Activity —
For the entries below, the expected answer is the line with "Hexagonal LaZn2B from first principles", the line with "SevenNet-l3i5 | n/a | under 1 s on 1 CPU", and every line between them, exactly as written, and nothing more.

*** Opening of Supplied records ***

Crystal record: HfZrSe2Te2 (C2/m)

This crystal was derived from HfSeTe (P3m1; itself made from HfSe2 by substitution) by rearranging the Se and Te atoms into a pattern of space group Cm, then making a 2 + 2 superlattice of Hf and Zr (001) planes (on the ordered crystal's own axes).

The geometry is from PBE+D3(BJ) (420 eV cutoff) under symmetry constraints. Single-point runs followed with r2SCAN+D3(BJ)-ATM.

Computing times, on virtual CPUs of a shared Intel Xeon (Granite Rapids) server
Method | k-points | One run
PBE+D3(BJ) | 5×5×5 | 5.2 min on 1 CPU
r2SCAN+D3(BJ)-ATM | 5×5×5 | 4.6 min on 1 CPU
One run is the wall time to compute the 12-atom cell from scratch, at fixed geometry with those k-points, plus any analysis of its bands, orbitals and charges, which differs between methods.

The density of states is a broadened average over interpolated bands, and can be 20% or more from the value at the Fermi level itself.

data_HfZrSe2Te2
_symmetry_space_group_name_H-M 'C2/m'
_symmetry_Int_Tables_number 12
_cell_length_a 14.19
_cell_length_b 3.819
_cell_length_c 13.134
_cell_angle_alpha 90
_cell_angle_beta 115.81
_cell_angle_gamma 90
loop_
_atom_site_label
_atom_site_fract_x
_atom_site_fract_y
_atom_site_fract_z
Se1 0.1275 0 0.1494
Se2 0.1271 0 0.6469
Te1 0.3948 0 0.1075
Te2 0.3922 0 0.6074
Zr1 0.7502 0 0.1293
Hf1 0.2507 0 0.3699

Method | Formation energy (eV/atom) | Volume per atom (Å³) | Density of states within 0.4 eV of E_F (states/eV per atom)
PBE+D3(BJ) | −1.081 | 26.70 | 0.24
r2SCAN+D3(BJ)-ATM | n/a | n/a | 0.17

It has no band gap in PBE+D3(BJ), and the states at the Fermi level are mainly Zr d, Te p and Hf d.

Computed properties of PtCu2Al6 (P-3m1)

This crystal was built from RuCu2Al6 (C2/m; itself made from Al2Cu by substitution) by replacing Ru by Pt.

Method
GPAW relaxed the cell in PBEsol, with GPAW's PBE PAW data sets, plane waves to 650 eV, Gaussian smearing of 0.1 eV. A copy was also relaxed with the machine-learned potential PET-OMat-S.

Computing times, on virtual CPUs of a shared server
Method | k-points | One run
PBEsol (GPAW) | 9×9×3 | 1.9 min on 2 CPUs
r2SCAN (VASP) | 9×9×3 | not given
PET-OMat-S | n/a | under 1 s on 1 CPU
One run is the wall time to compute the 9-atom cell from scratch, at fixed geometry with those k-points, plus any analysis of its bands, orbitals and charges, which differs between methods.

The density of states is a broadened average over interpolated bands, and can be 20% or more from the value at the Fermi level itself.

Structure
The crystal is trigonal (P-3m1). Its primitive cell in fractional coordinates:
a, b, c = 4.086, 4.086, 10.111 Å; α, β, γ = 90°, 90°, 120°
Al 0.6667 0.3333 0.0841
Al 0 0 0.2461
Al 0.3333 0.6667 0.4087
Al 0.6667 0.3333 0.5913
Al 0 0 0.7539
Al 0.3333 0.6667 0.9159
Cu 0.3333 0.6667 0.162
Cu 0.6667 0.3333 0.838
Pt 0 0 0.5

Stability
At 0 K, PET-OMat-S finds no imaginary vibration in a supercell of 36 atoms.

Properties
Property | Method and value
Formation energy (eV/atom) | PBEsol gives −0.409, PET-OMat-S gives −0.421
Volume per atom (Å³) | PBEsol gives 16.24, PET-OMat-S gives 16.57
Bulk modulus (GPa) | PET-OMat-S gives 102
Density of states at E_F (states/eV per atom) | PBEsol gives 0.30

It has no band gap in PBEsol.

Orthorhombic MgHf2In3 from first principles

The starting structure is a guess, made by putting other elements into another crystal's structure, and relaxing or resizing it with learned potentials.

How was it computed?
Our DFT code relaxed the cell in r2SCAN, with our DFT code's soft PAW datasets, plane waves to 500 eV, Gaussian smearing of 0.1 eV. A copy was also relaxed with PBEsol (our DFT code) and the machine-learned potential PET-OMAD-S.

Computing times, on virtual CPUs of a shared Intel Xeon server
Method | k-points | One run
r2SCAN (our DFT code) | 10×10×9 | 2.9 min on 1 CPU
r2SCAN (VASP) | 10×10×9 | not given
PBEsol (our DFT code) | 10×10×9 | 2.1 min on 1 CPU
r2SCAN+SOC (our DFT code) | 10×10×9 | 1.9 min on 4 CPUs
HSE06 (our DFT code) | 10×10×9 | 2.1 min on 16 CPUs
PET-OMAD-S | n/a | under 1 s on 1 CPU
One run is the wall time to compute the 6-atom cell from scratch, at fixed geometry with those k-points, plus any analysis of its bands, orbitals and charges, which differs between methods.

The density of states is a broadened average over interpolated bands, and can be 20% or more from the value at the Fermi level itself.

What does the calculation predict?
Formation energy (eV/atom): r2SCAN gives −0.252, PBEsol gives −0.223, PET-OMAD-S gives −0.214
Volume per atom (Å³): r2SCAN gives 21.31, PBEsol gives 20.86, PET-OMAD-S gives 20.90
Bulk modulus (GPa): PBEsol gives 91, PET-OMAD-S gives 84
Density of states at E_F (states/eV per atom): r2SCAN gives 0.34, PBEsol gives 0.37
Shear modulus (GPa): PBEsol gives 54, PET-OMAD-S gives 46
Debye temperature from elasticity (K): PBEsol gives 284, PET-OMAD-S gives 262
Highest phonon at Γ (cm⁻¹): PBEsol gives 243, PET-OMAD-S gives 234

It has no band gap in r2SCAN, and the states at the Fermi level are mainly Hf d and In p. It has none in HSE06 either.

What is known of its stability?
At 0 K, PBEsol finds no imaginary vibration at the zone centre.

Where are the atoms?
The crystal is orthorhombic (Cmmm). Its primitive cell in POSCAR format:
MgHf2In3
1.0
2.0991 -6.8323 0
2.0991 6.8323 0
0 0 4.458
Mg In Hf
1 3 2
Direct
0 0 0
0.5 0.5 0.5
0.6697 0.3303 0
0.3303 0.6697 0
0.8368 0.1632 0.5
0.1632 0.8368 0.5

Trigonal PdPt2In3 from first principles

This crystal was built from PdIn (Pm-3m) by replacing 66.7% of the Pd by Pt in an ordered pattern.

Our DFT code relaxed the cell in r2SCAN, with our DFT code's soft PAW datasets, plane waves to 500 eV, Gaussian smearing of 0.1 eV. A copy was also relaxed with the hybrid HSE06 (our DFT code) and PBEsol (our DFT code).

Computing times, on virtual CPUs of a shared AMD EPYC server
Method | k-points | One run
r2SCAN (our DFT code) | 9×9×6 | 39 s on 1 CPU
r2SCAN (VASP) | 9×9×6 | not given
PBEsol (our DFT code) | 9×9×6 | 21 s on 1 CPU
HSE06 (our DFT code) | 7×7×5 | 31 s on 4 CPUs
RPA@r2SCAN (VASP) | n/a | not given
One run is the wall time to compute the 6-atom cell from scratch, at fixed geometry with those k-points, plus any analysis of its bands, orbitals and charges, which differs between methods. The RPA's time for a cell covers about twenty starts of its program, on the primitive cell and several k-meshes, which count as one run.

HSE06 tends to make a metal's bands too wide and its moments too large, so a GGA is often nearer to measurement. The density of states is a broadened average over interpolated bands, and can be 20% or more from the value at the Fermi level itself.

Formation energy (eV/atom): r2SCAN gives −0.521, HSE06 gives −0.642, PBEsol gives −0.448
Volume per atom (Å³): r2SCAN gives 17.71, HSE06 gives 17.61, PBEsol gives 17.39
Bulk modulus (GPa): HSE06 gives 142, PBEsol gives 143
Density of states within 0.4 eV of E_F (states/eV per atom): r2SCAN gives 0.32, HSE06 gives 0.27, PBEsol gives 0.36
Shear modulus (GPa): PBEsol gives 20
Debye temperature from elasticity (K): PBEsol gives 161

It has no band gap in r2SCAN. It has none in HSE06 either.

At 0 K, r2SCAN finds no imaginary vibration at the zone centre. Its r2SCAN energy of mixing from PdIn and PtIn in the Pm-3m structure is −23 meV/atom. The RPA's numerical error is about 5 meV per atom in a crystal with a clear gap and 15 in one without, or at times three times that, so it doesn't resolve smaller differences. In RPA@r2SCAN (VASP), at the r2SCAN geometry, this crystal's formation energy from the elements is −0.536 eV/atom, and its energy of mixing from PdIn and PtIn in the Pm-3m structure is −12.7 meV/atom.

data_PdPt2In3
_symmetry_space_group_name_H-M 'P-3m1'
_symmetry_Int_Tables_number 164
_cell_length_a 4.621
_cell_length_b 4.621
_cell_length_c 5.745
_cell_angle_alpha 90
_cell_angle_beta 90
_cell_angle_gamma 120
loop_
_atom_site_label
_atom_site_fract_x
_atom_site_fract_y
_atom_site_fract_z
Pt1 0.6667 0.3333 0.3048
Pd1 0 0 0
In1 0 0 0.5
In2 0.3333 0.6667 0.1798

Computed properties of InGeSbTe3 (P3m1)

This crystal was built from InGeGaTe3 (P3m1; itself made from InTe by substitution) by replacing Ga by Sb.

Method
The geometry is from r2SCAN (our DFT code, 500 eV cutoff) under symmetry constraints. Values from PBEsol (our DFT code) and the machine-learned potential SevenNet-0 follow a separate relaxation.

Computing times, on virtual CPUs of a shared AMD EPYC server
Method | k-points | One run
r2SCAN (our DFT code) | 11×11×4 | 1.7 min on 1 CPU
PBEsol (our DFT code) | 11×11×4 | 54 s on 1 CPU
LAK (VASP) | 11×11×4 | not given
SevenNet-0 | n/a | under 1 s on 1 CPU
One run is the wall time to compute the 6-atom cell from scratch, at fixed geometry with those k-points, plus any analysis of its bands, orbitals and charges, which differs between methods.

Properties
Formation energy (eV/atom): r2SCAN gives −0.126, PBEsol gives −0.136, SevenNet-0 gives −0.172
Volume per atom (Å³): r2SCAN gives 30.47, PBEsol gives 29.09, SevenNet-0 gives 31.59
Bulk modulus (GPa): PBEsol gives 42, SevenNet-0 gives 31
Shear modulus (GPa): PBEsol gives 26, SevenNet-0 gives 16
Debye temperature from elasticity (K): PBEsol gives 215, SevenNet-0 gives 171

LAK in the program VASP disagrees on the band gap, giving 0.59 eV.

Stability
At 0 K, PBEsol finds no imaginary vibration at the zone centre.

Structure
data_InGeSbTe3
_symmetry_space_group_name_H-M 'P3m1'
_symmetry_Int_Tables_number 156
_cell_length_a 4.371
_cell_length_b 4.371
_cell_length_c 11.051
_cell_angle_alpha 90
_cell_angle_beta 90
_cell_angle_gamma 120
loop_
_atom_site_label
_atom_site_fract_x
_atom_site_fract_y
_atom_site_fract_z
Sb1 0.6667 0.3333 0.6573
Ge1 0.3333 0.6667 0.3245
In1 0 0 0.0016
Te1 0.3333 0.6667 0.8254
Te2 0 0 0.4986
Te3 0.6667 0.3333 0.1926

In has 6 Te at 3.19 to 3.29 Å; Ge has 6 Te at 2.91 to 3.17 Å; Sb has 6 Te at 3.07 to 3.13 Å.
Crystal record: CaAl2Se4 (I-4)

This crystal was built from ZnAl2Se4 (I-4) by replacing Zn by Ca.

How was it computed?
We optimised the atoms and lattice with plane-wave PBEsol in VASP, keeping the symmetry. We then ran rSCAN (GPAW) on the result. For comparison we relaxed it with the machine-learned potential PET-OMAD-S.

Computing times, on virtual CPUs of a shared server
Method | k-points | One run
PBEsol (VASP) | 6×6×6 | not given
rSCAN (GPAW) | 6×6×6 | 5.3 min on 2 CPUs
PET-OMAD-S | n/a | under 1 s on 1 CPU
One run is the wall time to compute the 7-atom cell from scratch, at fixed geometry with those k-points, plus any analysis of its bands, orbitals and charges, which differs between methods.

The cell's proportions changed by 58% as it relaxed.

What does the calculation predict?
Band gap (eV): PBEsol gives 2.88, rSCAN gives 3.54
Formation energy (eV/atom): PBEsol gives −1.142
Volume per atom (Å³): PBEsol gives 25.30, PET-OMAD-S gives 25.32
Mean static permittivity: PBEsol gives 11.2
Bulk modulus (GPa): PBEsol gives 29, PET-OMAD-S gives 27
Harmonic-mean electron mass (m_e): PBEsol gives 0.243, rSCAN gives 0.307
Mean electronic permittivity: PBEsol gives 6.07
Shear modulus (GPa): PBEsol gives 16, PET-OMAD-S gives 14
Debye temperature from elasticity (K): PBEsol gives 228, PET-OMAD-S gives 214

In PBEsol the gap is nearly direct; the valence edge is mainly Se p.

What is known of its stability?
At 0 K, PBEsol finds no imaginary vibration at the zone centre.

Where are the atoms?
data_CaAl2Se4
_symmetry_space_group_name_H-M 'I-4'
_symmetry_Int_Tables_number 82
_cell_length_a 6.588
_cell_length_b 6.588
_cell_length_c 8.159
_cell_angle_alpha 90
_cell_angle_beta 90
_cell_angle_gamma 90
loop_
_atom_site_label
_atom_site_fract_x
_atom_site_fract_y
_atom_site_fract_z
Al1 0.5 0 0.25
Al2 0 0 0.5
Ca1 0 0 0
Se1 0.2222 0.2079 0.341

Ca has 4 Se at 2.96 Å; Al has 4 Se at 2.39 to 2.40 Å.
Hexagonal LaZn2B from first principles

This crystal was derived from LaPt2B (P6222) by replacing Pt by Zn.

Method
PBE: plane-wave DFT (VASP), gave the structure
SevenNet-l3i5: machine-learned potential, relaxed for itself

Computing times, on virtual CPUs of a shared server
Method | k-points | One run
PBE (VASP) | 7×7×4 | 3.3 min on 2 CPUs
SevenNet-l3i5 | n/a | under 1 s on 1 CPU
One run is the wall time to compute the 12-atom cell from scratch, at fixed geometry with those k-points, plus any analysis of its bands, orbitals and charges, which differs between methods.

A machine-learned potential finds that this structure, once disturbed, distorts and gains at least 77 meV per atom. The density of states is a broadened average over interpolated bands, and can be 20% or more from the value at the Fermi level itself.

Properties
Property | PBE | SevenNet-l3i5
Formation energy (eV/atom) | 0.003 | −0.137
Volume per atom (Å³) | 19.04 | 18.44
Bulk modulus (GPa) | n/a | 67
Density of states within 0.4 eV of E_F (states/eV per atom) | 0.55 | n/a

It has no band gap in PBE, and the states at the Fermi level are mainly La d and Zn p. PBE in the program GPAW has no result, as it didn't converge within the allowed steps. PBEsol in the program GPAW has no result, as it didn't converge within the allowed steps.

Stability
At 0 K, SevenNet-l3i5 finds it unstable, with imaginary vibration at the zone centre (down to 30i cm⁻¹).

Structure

*** Close of Supplied records ***

Your solution —
Hexagonal LaZn2B from first principles

This crystal was derived from LaPt2B (P6222) by replacing Pt by Zn.

Method
PBE: plane-wave DFT (VASP), gave the structure
SevenNet-l3i5: machine-learned potential, relaxed for itself

Computing times, on virtual CPUs of a shared server
Method | k-points | One run
PBE (VASP) | 7×7×4 | 3.3 min on 2 CPUs
SevenNet-l3i5 | n/a | under 1 s on 1 CPU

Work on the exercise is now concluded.